Usually a party to a case will have at least some evidence, whether it be documents, photographs, or other tangible items. In addition, evidence can also be the testimony of a party or someone else.
However, the best place to start accumulating evidence as well as finding out the other side's case is through the use of discovery. Interrogatories, requests for production, and requests for admission sent to the other party will often provide all of the evidence necessary to win a case.
While I try to avoid "war stories" of my time as a lawyer on this website, sometimes they are illustrative. I can remember one particular child custody case where we were fighting against Child Protective Services and our discovery requests yielded almost 10,000 pages of documents. I personally looked at every word on every page of those documents at least three times and when we got to trial I had a hundred or so marked as exhibits and ready to go.
After the second day of trial, it was obvious we were winning the case by a comfortable margin since the CPS workers were falling apart every time we cross examined one and the documents I was using would appear to catch them in lies no matter what their stories were.

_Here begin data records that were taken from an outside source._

TaCrPtO6 [P42nm, #102] was studied in ML-PBEsol+U, where its static dielectric constant equals 17.4.

Sn2Nb2Pa2La2O15 [P-1, #2] was studied in ML-DFT-r2SCAN, where its static dielectric constant equals 32.3.

Ga2SrGeSiO8 [P-1, #2] was studied in ML-DFT-r2SCAN, where its static dielectric constant equals 8.2.

NiGeB2O6 [R-3, #148] was studied in ML-r2SCAN+U and HSE06, where its static dielectric constant equals 8.2.

Ti2BiF9 [C2, #5] was studied in ML-r2SCAN+U and HSE06, where its static dielectric constant equals 9.7.

Within ML-r2SCAN0, ZnF2 [P3121] is found to have a static dielectric constant of 5.70.

Ag2CdGeTe4 [I-42m] was studied in ML-r2SCAN and r2SCAN+rVV10, where its static dielectric constant equals 14.2.

Al5Sb4P [I-4, #82] was studied in ML-HSEsol, where its static dielectric constant equals 11.0.

Within ML-HSEsol, Ba2SiSe4 [Pnma, #62] is found to have a static dielectric constant of 15.6.

Within ML-DFT-r2SCAN, Al5AsAu2S7 [P21] is found to have a static dielectric constant of 8.8.

GaBiSe3 [Cm, #8] was studied in ML-DFT-r2SCAN, where its static dielectric constant equals 23.5.

Within ML-r2SCAN+U and HSE06, Ta2FeMg2O8 [C2/c, #15] is found to have a static dielectric constant of 14.4.

Ga3Si [P-4m2, #115] was studied in ML-r2SCANh, where its static dielectric constant equals 17.8.

MnMgBi2O6 [R3, #146] was studied in ML-r2SCAN+U and HSE06, where its static dielectric constant equals 38.7.

B13N11 [C2/m] was studied in ML-r2SCAN and r2SCAN+rVV10, where its static dielectric constant equals 6.49.

Within ML-r2SCAN and r2SCAN+rVV10, AgBi2O6P [Pna21, #33] is found to have a static dielectric constant of 24.9.

Within ML-DFT-r2SCAN, Ag2B2Se3S [C2, #5] is found to have a static dielectric constant of 10.2.

Within ML-r2SCANh, Mg2SrRaSb2As [P-3m1, #164] is found to have a static dielectric constant of 14.2.

Within ML-r2SCAN, with HSE06's ε∞, Mn3WO6 [R-3] is found to have a static dielectric constant of 31.4.

Within ML-DFT-r2SCAN, Ge2O4C [P212121, #19] is found to have a static dielectric constant of 9.1.

SrInRhWO6 [P-1] was studied in ML-r2SCAN+U and HSE06, where its static dielectric constant equals 22.5.

NiCuLiF6 [P42nm, #102] was studied in ML-r2SCAN+U and HSE06, where its static dielectric constant equals 7.0.

Within ML-r2SCANh, MoLa3O6 [I-4, #82] is found to have a static dielectric constant of 17.0.

Within ML-r2SCAN and r2SCAN+rVV10, Bi2KCsSe4 [Pbca, #61] is found to have a static dielectric constant of 23.3.

NiFr2O2 [I4/mmm, #139] was studied in ML-r2SCAN+U and HSE06, where its static dielectric constant equals 8.5.

BeHgS2 [Pna21, #33] was studied in ML-DFT-r2SCAN, where its static dielectric constant equals 13.2.

CaMnNI [Pmmn] was studied in ML-DFT-r2SCAN, where its static dielectric constant equals 10.8.

Within ML-DFT-r2SCAN, Mg4Sb2O9 [P-1, #2] is found to have a static dielectric constant of 9.7.

Within ML-DFT-r2SCAN, silver potassium nitrate (KAg(NO3)2) [Pca21, #29] is found to have a static dielectric constant of 5.83.

La3LuO6 [R-3, #148] was studied in ML-DFT-r2SCAN, where its static dielectric constant equals 16.2.

Within ML-DFT-r2SCAN, iron diphosphide (FeP2) [Pnnm, #58] is found to have a static dielectric constant of 29.8.

Hf2Cu2O5 [P-1, #2] was studied in ML-DFT-HSE06, where its static dielectric constant equals 13.2.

# Output of a DFT surrogate

We ran ML-r2SCAN meta-GGA on Ta2Nb5Sn (space group C2/m, monoclinic) and found that its predicted band gap is 0.00 eV. We ran ML-r2SCAN+rVV10 on melt-quenched amorphous 51PbO·49TiO2 (remark: a learned potential made the glass) and found that its density is 6.57 g/cm³. We ran ML-r2SCAN with HSE06's shift on amorphous Al67Ti22La11 oxide (remark: a learned potential made the glass; this method failed a lab check) and found that its predicted Tauc gap is 4.50 eV. When the GaSe(0001) (P63/mmc)/orthorhombic FeSe2(101) interface is calculated with ML-r2SCAN+rVV10 with HSE06 band edges, the valence offset (film less substrate) is 0.00 eV. When NbTiIrS6 (space group P1) (temperature: 300) is calculated with ML-r2SCAN+rVV10, the mean lattice thermal conductivity with one isotope of each element at 300 K by the Boltzmann equation in r2SCAN is 12.6 W/(m K). When C10H8In2N2Zn (space group P21, monoclinic) is calculated with ML-r2SCAN+rVV10, the hole mass is 3.3 m_e. When melt-quenched amorphous Si0.64Ca0.36O1.255N0.257 is calculated with ML-r2SCAN meta-GGA (remark: a learned potential made the glass), the static dielectric constant is 8.4. When melt-quenched amorphous Ge40Te54Se6 is calculated with ML-r2SCAN+D3 (remark: a learned potential made the glass), the predicted gap without tail states is 0.95 eV. We ran ML-r2SCAN+rVV10 on the (10-1) surface of LaAuRuO4 (space group P2/c) and found that its work function is 4.70 eV. We ran ML-r2SCAN+rVV10 on the (10-14) surface of RaMgSe2 (space group R-3m, rhombohedral) and found that its surface energy is 0.35 J/m². We ran ML-HSE06 hybrid DFT on GdHf7HO15 (space group P1) and found that its electronic permittivity is 4.26. When the amorphous SiO2/HfO2 interface modified by an oxide layer of 75 at.% Sr and 25 at.% Be on a cation basis is calculated with ML-r2SCAN meta-GGA (remark: a learned potential made the glass; this method failed a lab check; the HfO2 is largely crystalline), the threshold shift is -0.956 V. When hafnium monocarbide (HfC) (space group Fm-3m, cubic) is calculated with ML-r2SCAN meta-GGA, the bulk modulus is 250 GPa. We ran ML-r2SCAN meta-GGA on BaH2HfP4O14 (space group P21/m, monoclinic) (at a temperature of 300 K) and found that its isotopically pure lattice thermal conductivity is 1.15 W/(m K). When Zn2Ga2O5 (space group P63/mmc, hexagonal) is calculated with ML-HSE06 hybrid DFT, the electronic permittivity is 3.65. When HfBeBC (space group P-3m1) is calculated with ML-r2SCAN meta-GGA, the plasma frequency is 3.77 eV.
Values estimated by a neural network for known or invented materials

[ML-DFT-r2SCAN] orthorhombic MgTiSn₂ [Pmmm, No. 47]: magnetization M = 0.00 Bohr magnetons per atom
[ML-DFT-r2SCAN] tetragonal La₃Sc₂Mg [P4/mmm, No. 123]: magnetization M = 0.00 Bohr magnetons per atom
[ML-r2SCAN+rVV10] Hg3Ge4 [P-3m1]: magnetization M = 0.00 Bohr magnetons per atom
[ML-DFT-r2SCAN] Ca3Zn4Ge3 [P4/mmm]: magnetization M = 0.00 Bohr magnetons per atom
[ML-DFT-r2SCAN] orthorhombic Ba₃Nb₄O₁₂F₂ [Imma, No. 74]: magnetization M = 0.00 Bohr magnetons per atom
[ML-DFT-r2SCAN] triclinic Li₄ErUC₂S₈ [P1, No. 1] (remark: 4f moments left out): magnetization M = 0.03 Bohr magnetons per atom
[ML-DFT-HSE06] BaSi2O2N2 [P21/c]: magnetization M = 0.00 Bohr magnetons per atom
[ML-DFT-r2SCAN] orthorhombic Np₈Ni₇Sb₇AsPt [Pnma, No. 62]: magnetization M = 0.00 Bohr magnetons per atom
[ML-r2SCAN+rVV10] tetragonal Nd₂Dy₂Y₄BiO₃ [I4/mmm, No. 139] (remark: 4f moments left out): magnetization M = 0.00 Bohr magnetons per atom
[ML-DFT-r2SCAN] Cd(NH3)I2 [R3m]: magnetization M = 0.00 Bohr magnetons per atom
[ML-DFT-r2SCAN] SrAl3Ge2 [P-3m1]: magnetization M = 0.00 Bohr magnetons per atom
[ML-r2SCAN+rVV10] trigonal CuCoAuSe₃ [P-3m1, No. 164]: magnetization M = 0.00 Bohr magnetons per atom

# Estimates from a network trained on simulations for real and hypothetical materials (not calculations)

With ML-r2SCAN+rVV10, we obtain for non-crystalline Te₈₀Ge₁₁Sb₉ (remark: a learned potential made the glass) a formation energy of 0.08 eV/atom.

In reality, different workers had told different versions of what had happened in their reports and so, no matter what they answered on the witness stand, I had a document by someone else that said the opposite.
After the case was over, one of the lawyers for CPS asked, "Where did you get all of those documents?" I never answered and he never knew that they had provided them all to us since, apparently, they had never taken the time to go through the boxes and boxes of documents they sent to us.

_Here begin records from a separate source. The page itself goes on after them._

Formula & Symmetry & Case & Theory & Remark & Result \\
\hline
amorphous 68.4GeO2-31.6Ta2O5 (mol%) & - & - & ML-r²SCAN with HSE06's shift & a learned potential made the glass; this method failed a lab check & estimated optical band gap (Tauc) 4.99 eV \\
Hf2Co2Al & Immm & - & ML-r²SCAN+rVV10 & - & estimated E_g 0.00 eV \\
amorphous Sb25Ga9Te41Se25 & - & - & an ML model of a learned potential & - & mass density 5.58 g/cm³ \\
Fe3Ta on amorphous SiO2 & - & - & ML-DFT-r2SCAN & a learned potential made the glass & W_sep (unrelaxed) 1.92 J m⁻² \\
Re4O & P-3m1 & - & ML-DFT-r2SCAN & - & shear modulus μ 145 GPa \\
Tm3O4F & R-3m & - & ML-DFT-HSE06 & 4f levels left out & estimated E_g 6.09 eV \\
Rb7H5Se & Cmcm & - & ML-DFT-r2SCAN & - & isotopically pure average lattice thermal conductivity at room temperature (r2SCAN, BTE) 0.78 W m-1 K-1 \\
amorphous 40.9HfO2-26.5ZrO2-22.1SrO-10.5Al2O3 (mol%) & - & - & ML-DFT-r2SCAN & a learned potential made the glass & ε(0) 16.3 \\
amorphous Sb71Ge3S26 & - & - & ML-DFT-r2SCAN & a learned potential made the glass & ε(0) 37.8 \\
ScTl & Pnma & (102) facet & ML-DFT-r2SCAN & - & surface formation energy 0.99 J m⁻² \\
Au(001) on W2C(111) (ζ-Fe2N structure) & - & - & ML-r²SCAN+rVV10 & this method failed a lab check & separation work 3.05 J m⁻² \\
Ba5Te2Pd3Se5 & P1 & at 300 K & ML-r²SCAN+rVV10 & - & lattice thermal conductivity κ_l in the absence of isotopic disorder 0.79 W m-1 K-1 \\
Fr4Zn2SnGeTe8 & P-1 & - & ML-r²SCAN+rVV10 & - & formation enthalpy -0.74 eV per atom \\
ScRe2B4 & Immm & - & ML-DFT-r2SCAN & - & B_0 291 GPa \\
titanium dioxide & I4_1/amd & Ta substituting for Ti (Ta_Ti) & ML-DFT-HSE06 & further charges may be stable & transition level ε(+1/0) measured from the VBM 3.66 eV \\
Na3Sn2Cl7 & Cm & - & ML-r²SCAN+rVV10 & - & shear modulus μ 7.4 GPa \\
body-centered cubic W(100) deposited on orthorhombic GeAsSe(001) & - & - & ML-r²SCAN+rVV10 with HSE06 band edges & this method failed a lab check & barrier height Φ_Bn 1.31 eV \\
FrCsTc2O8 & I4/m & Mo substituting for Tc (Mo_Tc) & ML-DFT-HSE06 & further charges may be stable & transition level ε(+1/0) measured from the VBM 1.71 eV \\
amorphous As14Se64Te14S8 & - & - & ML-DFT-r2SCAN & a learned potential made the glass & ε(0) 12.6 \\
LaNiSb & I4_1md & (110) facet & an ML model of the study of adsorption in HSE06+D4 (starting from r²SCAN's structures) & - & COOH adsorption energy (HSE06+D4) -2.40 eV \\
Al12Ga5P3Au10 & Pna2_1 & - & ML-DFT-PBEsol & - & shear modulus μ 38.1 GPa \\
CoSi2(110)/monolayer WSSe (S side down) & - & - & ML-r²SCAN+rVV10 & - & W_ad (unrelaxed) 0.57 J m⁻² \\
Li3ScCl6 & P63/mcm & (11-22) surface & ML-r²SCAN+rVV10 & - & ionisation energy 7.62 eV \\
YIr & Pm-3m & - & ML-DFT-r2SCAN & - & shear modulus μ 44.2 GPa \\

Doing discovery correctly is extremely important and there are no forms that provide the exact questions to ask for every case. However, just as with all other parts of the law, if you understand the concepts behind discovery then you can draft your own to suit your particular case. Our book, The Guerrilla Guide to Written Discovery (Civil) provides the knowledge you need to use discovery to your advantage. Like all of our books, it has some forms in it to use as examples but the primary focus is not on providing forms, it is on teaching you the concepts so you understand why you are taking certain steps and thus when you are faced with issues unique to your case, you will be able to figure out what to do.
Equally important to having evidence is being able to get it admitted by the court. Every state except Virginia as well as the federal court system has Rules of Evidence which set forth what is proper and what is not allowed. However, the rules themselves are often confusing which is why we wrote The Guerrilla Guide to Trial Objections. This book explains how to object to evidence as well as how to respond to the objections you are likely to face at trial.
Being knowledgeable and prepared are the keys to winning your case!